Saturday, February 13, 2010

Southwest Corner Waterfront and the Old Navy

SAN DIEGO – A Southwest corner vestige of the past is going to eventually succumb to the beat of progress.

Pacific Tugboat Service leases its pier from San Diego city. The contract with the city stipulates Pacific Tug replace the current pier with a state of the art concrete pier.

This makes good sense for the city and Pacific Tug.

However, the current economic situation, including a 40 percent drop in revenue for United States tugboat companies last year, requires delaying the pier renovation for some time.

When I first walked down Pacific Tug’s current pier, memories were evoked.

The pier is one of the last creosote wood piers on the San Diego waterfront. Shipyards, marinas, cruise lines, the Navy, and even the San Diego Maritime Museum which boasts of a World War II submarine; and two tall ships, Star of India, and the replica H.M.S. Rose have replaced the wood with modern concrete piers and quays.

When I walk down that old pier, I can feel the soft, aged timbers beneath my feet. I experienced the same feeling on many piers in many places for a significant portion of my life.

The brackish bay water laps against the seawall, flotsam floats or wafts below the surface. Seagulls ply overhead in search of meals within the sea trash.

Two landing craft, LCM8s bought from the Navy, await conversion to cargo vessels while nested off one side, more nostalgia for this old amphibious sailor.

My first years in the Navy with settings such as these did not occur in the Southwest corner but in Newport, RI, caddy cornered from here. In the summer of 1963, the destroyer U.S.S. Lloyd Thomas (DD 764) was my midshipman home for eight weeks at sea.

Back then, sailors were a different cut of cloth. They lived a rough life. They were rough themselves. The Thomas had numerous sailors who would have never been accepted into today’s Navy. Some were there because a judge gave them the choice of joining the Navy or going to jail.

Being a sailor was a way of life. A frequently heard admonition was “If the Navy wanted you to have a wife, you would have been issued one with your seabag.” Most sailors lived on board, primarily because their pay wouldn’t cover rent.

Many had been up and down the promotion ladder several times. A second class petty officer retiring after 20 years was common.

A sailor’s clothes, personal items, and toiletries were stuffed into a three by four foot locker below their racks, i.e. beds with aluminum frames with canvas stretched across. The racks were usually three high. Pea coats were stored in communal standing lockers.

Whatever else they owned, usually a few “civvies,” were in a locker club just outside the nearest gate exiting the base. They always left and returned to the ship in their service dress blues or whites.

They worked hard and they played hard. The Uniformed Code of Military Justice was in existence, but life on board was also protected by the sailors own code. It was considered bad form to have anyone in your division to face the commanding officer in Captain’s Mast.

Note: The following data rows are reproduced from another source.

Computed values

compound & symmetry & functional & result \\
\hline
NpTh2Sr3N6 & No. 12 & DFT-r2SCAN & electron effective mass for density of states calculations 0.59 m_0; effective conduction band density of states (300 K) 1.1e+19 cm^-3; energy separation to the next conduction band of the same spin 0.50 eV; separation between Ec↑ and Ec↓ 0.10 eV; effective mass (holes) 2.1 m_0; hole density-of-states effective mass 2.9 m_0 \\
USc6O12 & No. 148 & DFT-r2SCAN & electron effective mass for density of states calculations 21 m_0; effective conduction band density of states (300 K) 2.5e+21 cm^-3; energy separation to the next conduction band 0.71 eV; effective mass (holes) 3.2 m_0; hole density-of-states effective mass 10 m_0; effective density of states in the valence band at 300 K 8e+20 cm^-3 \\
K3CrH7 & Fmm2 & DFT-r2SCAN & electron effective mass for density of states calculations 1.7 m_0; effective conduction band density of states (300 K) 5.4e+19 cm^-3; energy separation to the next conduction band of the same spin 0.32 eV; hole density-of-states effective mass 31 m_0; effective density of states in the valence band at 300 K 4.4e+21 cm^-3; energy separation to the next valence band of the same spin 0.00 eV \\
RuGaBa2O6 & No. 225 & DFT-r2SCAN & electron effective mass for density of states calculations 2.0 m_0; effective conduction band density of states (300 K) 7.1e+19 cm^-3; energy separation to the next conduction band of the same spin 0.36 eV; effective mass (holes) 2.6 m_0; hole density-of-states effective mass 3.2 m_0; effective density of states in the valence band at 300 K 1.4e+20 cm^-3 \\
Tc2ScO8Cl & No. 164 & DFT-r2SCAN & electron effective mass for density of states calculations 2.0 m_0; effective conduction band density of states (300 K) 7.3e+19 cm^-3; energy separation to the next conduction band 0.00 eV; effective mass (holes) 7.4 m_0; hole density-of-states effective mass 22 m_0; effective density of states in the valence band at 300 K 2.6e+21 cm^-3 \\
Li2PbI4 & C2/m & r2SCAN+rVV10 & electron effective mass for density of states calculations 0.43 m_0; effective conduction band density of states (300 K) 7.1e+18 cm^-3; energy separation to the next conduction band 0.69 eV; effective mass (holes) 0.83 m_0; hole density-of-states effective mass 1.1 m_0; effective density of states in the valence band at 300 K 3.1e+19 cm^-3 \\
RhCeSi & No. 62 & DFT-r2SCAN & electron effective mass for density of states calculations 9.4 m_0; effective conduction band density of states (300 K) 7.2e+20 cm^-3; energy separation to the next conduction band of the same spin 0.00 eV; effective mass (holes) 3.3 m_0; hole density-of-states effective mass 9.1 m_0; effective density of states in the valence band at 300 K 6.9e+20 cm^-3 \\
SrGeSe2 & No. 26 & r2SCAN+rVV10 & electron effective mass for density of states calculations 0.48 m_0; effective conduction band density of states (300 K) 8.4e+18 cm^-3; energy separation to the next conduction band 0.36 eV; effective mass (holes) 0.57 m_0; hole density-of-states effective mass 1.1 m_0; effective density of states in the valence band at 300 K 3.1e+19 cm^-3 \\
La2OCl3 & C2/m & r2SCAN+rVV10 & electron effective mass for density of states calculations 8.9 m_0; effective conduction band density of states (300 K) 6.7e+20 cm^-3; energy separation to the next conduction band 0.01 eV; effective mass (holes) 24 m_0; hole density-of-states effective mass 12 m_0; effective density of states in the valence band at 300 K 1.1e+21 cm^-3 \\
MoCa2SrO6 & No. 14 & DFT-r2SCAN & electron effective mass for density of states calculations 1.4 m_0; effective conduction band density of states (300 K) 4.2e+19 cm^-3; energy separation to the next conduction band 0.13 eV; effective mass (holes) 5.2 m_0; hole density-of-states effective mass 6.4 m_0; effective density of states in the valence band at 300 K 4.1e+20 cm^-3 \\
Os2BaRb2O7 & No. 139 & DFT-r2SCAN & electron effective mass for density of states calculations 4.3 m_0; effective conduction band density of states (300 K) 2.2e+20 cm^-3; energy separation to the next conduction band of the same spin 0.00 eV; effective mass (holes) 4.2 m_0; hole density-of-states effective mass 7.4 m_0; effective density of states in the valence band at 300 K 5.1e+20 cm^-3 \\
Rb2Co(SO4)2·6H2O & P21/c & r2SCAN+U & electron effective mass for density of states calculations 22 m_0; effective conduction band density of states (300 K) 2.6e+21 cm^-3; energy separation to the next conduction band of the same spin 0.00 eV; separation between Ec↑ and Ec↓ 0.94 eV; hole density-of-states effective mass 15 m_0; effective density of states in the valence band at 300 K 1.5e+21 cm^-3 \\
CrP2O7 & No. 14 & r2SCAN+U & electron effective mass for density of states calculations 5.7 m_0; effective conduction band density of states (300 K) 3.4e+20 cm^-3; energy separation to the next conduction band of the same spin 0.00 eV; separation between Ec↑ and Ec↓ 1.95 eV; effective mass (holes) 7.3 m_0; hole density-of-states effective mass 6.3 m_0 \\
Cs2CeP2O8 & No. 164 & DFT-r2SCAN & electron effective mass for density of states calculations 38 m_0; effective conduction band density of states (300 K) 5.9e+21 cm^-3; energy separation to the next conduction band 0.12 eV; effective mass (holes) 6.4 m_0; hole density-of-states effective mass 17 m_0; effective density of states in the valence band at 300 K 1.7e+21 cm^-3 \\
CuPO4 & No. 9 & r2SCAN+rVV10 & electron effective mass for density of states calculations 6.7 m_0; effective conduction band density of states (300 K) 4.4e+20 cm^-3; energy separation to the next conduction band 0.19 eV; effective mass (holes) 3.3 m_0; hole density-of-states effective mass 4.7 m_0; effective density of states in the valence band at 300 K 2.6e+20 cm^-3 \\
Gd3NCl6 & No. 2 & DFT-r2SCAN & electron effective mass for density of states calculations 41 m_0; effective conduction band density of states (300 K) 6.6e+21 cm^-3; energy separation to the next conduction band of the same spin 0.01 eV; effective mass (holes) 10 m_0; hole density-of-states effective mass 9.1 m_0; effective density of states in the valence band at 300 K 6.9e+20 cm^-3 \\
IrHfCaO6 & No. 163 & DFT-r2SCAN & electron effective mass for density of states calculations 4.6 m_0; effective conduction band density of states (300 K) 2.5e+20 cm^-3; energy separation to the next conduction band of the same spin 0.00 eV; effective mass (holes) 4.5 m_0; hole density-of-states effective mass 4.3 m_0; effective density of states in the valence band at 300 K 2.2e+20 cm^-3 \\
K3AsF6Cl2 & No. 12 & DFT-r2SCAN & electron effective mass for density of states calculations 1.1 m_0; effective conduction band density of states (300 K) 2.8e+19 cm^-3; energy separation to the next conduction band 1.88 eV; effective mass (holes) 5.4 m_0; hole density-of-states effective mass 6.2 m_0; effective density of states in the valence band at 300 K 3.9e+20 cm^-3 \\
PuTb3Cs3S8 & No. 166 & r2SCAN+rVV10 & electron effective mass for density of states calculations 6.2 m_0; effective conduction band density of states (300 K) 3.9e+20 cm^-3; energy separation to the next conduction band of the same spin 0.09 eV; separation between Ec↑ and Ec↓ 1.14 eV; effective mass (holes) 1.9 m_0; hole density-of-states effective mass 2.2 m_0 \\
Li3B5O10H2 & No. 92 & DFT-r2SCAN & electron effective mass for density of states calculations 0.65 m_0; effective conduction band density of states (300 K) 1.3e+19 cm^-3; energy separation to the next conduction band 0.39 eV; effective mass (holes) 25 m_0; hole density-of-states effective mass 20 m_0; effective density of states in the valence band at 300 K 2.2e+21 cm^-3 \\
Cs2MgPo2 & Ibam & r2SCAN+rVV10 & electron effective mass for density of states calculations 0.21 m_0; effective conduction band density of states (300 K) 2.4e+18 cm^-3; energy separation to the next conduction band 1.16 eV; effective mass (holes) 1.3 m_0; hole density-of-states effective mass 1.3 m_0; effective density of states in the valence band at 300 K 3.7e+19 cm^-3 \\
U3MgBa4O12 & No. 12 & r2SCAN+U & electron effective mass for density of states calculations 4.9 m_0; effective conduction band density of states (300 K) 2.7e+20 cm^-3; energy separation to the next conduction band of the same spin 0.00 eV; separation between Ec↑ and Ec↓ 0.35 eV; hole density-of-states effective mass 13 m_0; effective density of states in the valence band at 300 K 1.2e+21 cm^-3 \\
TbSm2K3Se6 & No. 12 & r2SCAN+rVV10 & electron effective mass for density of states calculations 1.3 m_0; effective conduction band density of states (300 K) 3.9e+19 cm^-3; energy separation to the next conduction band 0.37 eV; effective mass (holes) 0.71 m_0; hole density-of-states effective mass 1.4 m_0; effective density of states in the valence band at 300 K 4e+19 cm^-3 \\
InGaF6 & R-3 & DFT-r2SCAN & electron effective mass for density of states calculations 0.51 m_0; effective conduction band density of states (300 K) 9.3e+18 cm^-3; effective mass (holes) 6.9 m_0; hole density-of-states effective mass 13 m_0; effective density of states in the valence band at 300 K 1.1e+21 cm^-3; VB1–VB2 splitting 0.00 eV \\
U3CaBa4O12 & No. 12 & r2SCAN+U & electron effective mass for density of states calculations 4.7 m_0; effective conduction band density of states (300 K) 2.6e+20 cm^-3; energy separation to the next conduction band of the same spin 0.00 eV; separation between Ec↑ and Ec↓ 0.36 eV; effective mass (holes) 30 m_0; hole density-of-states effective mass 9.1 m_0 \\
C10H6F2N4 & P-1 & r2SCAN+rVV10 & electron effective mass for density of states calculations 6.0 m_0; effective conduction band density of states (300 K) 3.7e+20 cm^-3; energy separation to the next conduction band 0.25 eV; effective mass (holes) 10 m_0; hole density-of-states effective mass 8.2 m_0; effective density of states in the valence band at 300 K 5.9e+20 cm^-3 \\
Ir3RhK4S8 & No. 166 & DFT-r2SCAN & electron effective mass for density of states calculations 1.4 m_0; effective conduction band density of states (300 K) 4.1e+19 cm^-3; energy separation to the next conduction band 0.37 eV; effective mass (holes) 1.2 m_0; hole density-of-states effective mass 4.8 m_0; effective density of states in the valence band at 300 K 2.7e+20 cm^-3 \\
Ag2SnTeSe2 & Cmc21 & r2SCAN+rVV10 & electron effective mass for density of states calculations 0.053 m_0; effective conduction band density of states (300 K) 3.1e+17 cm^-3; energy separation to the next conduction band 0.72 eV; effective mass (holes) 0.77 m_0; hole density-of-states effective mass 1.3 m_0; effective density of states in the valence band at 300 K 3.9e+19 cm^-3 \\
WLaRa2O6 & No. 166 & r2SCAN+U & electron effective mass for density of states calculations 2.6 m_0; effective conduction band density of states (300 K) 1.1e+20 cm^-3; energy separation to the next conduction band of the same spin 0.00 eV; effective mass (holes) 4.0 m_0; hole density-of-states effective mass 6.2 m_0; effective density of states in the valence band at 300 K 3.9e+20 cm^-3 \\
CuFrO & No. 63 & r2SCAN+rVV10 & electron effective mass for density of states calculations 1.4 m_0; effective conduction band density of states (300 K) 4.3e+19 cm^-3; energy separation to the next conduction band 0.19 eV; effective mass (holes) 0.81 m_0; hole density-of-states effective mass 2.1 m_0; effective density of states in the valence band at 300 K 7.7e+19 cm^-3 \\
C16H14CdO7 & No. 2 & r2SCAN+rVV10 & electron effective mass for density of states calculations 7.7 m_0; effective conduction band density of states (300 K) 5.3e+20 cm^-3; energy separation to the next conduction band 0.02 eV; hole density-of-states effective mass 13 m_0; effective density of states in the valence band at 300 K 1.1e+21 cm^-3; VB1–VB2 splitting 0.31 eV \\
Mo2GaKO8 & No. 15 & DFT-r2SCAN & electron effective mass for density of states calculations 7.8 m_0; effective conduction band density of states (300 K) 5.4e+20 cm^-3; energy separation to the next conduction band 0.00 eV; effective mass (holes) 12 m_0; hole density-of-states effective mass 11 m_0; effective density of states in the valence band at 300 K 9.6e+20 cm^-3 \\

Punishment for offenses, real or imagined, could result in the leading petty officer “losing” one’s liberty card for as much as two weeks. Severe violations could result in a trip to an isolated part of the ship, such as the boatswain’s locker, for a beating.

They stood 24-hour duty every third day in their home port and every other day (port and starboard) in other ports. When extra labor was required, division officers and chief petty officers set about to find “warm bodies” to take on the task, duty or not.

Polite folks, except for the wardroom – officers were dubbed gentlemen when commissioned, thusly falling into the category of “nice folks” – would have been taken aback by a sailor’s life. My early Navy days were closer to Herman Melville and Joseph Conrad’s life at sea than today’s Navy. Sailors now own cars, homes, go to and fro in working uniforms, and have duty once every six to ten days.

It is good the Navy has changed in many ways. But walking down that creosote pier under the Coronado Bay Bridge allows me to fondly recall an earlier Navy I loved.

1 comment:

  1. I came in a few years after you, and the more rigid class structure of society was reflected in the Navy. There were certainly some 'good' things about that - and it would be a fun drill to explore what they were. But the graying of the lines between officers and enlisted, and the lives they lead has lead to a more professional and better Navy. Thanks for the memories.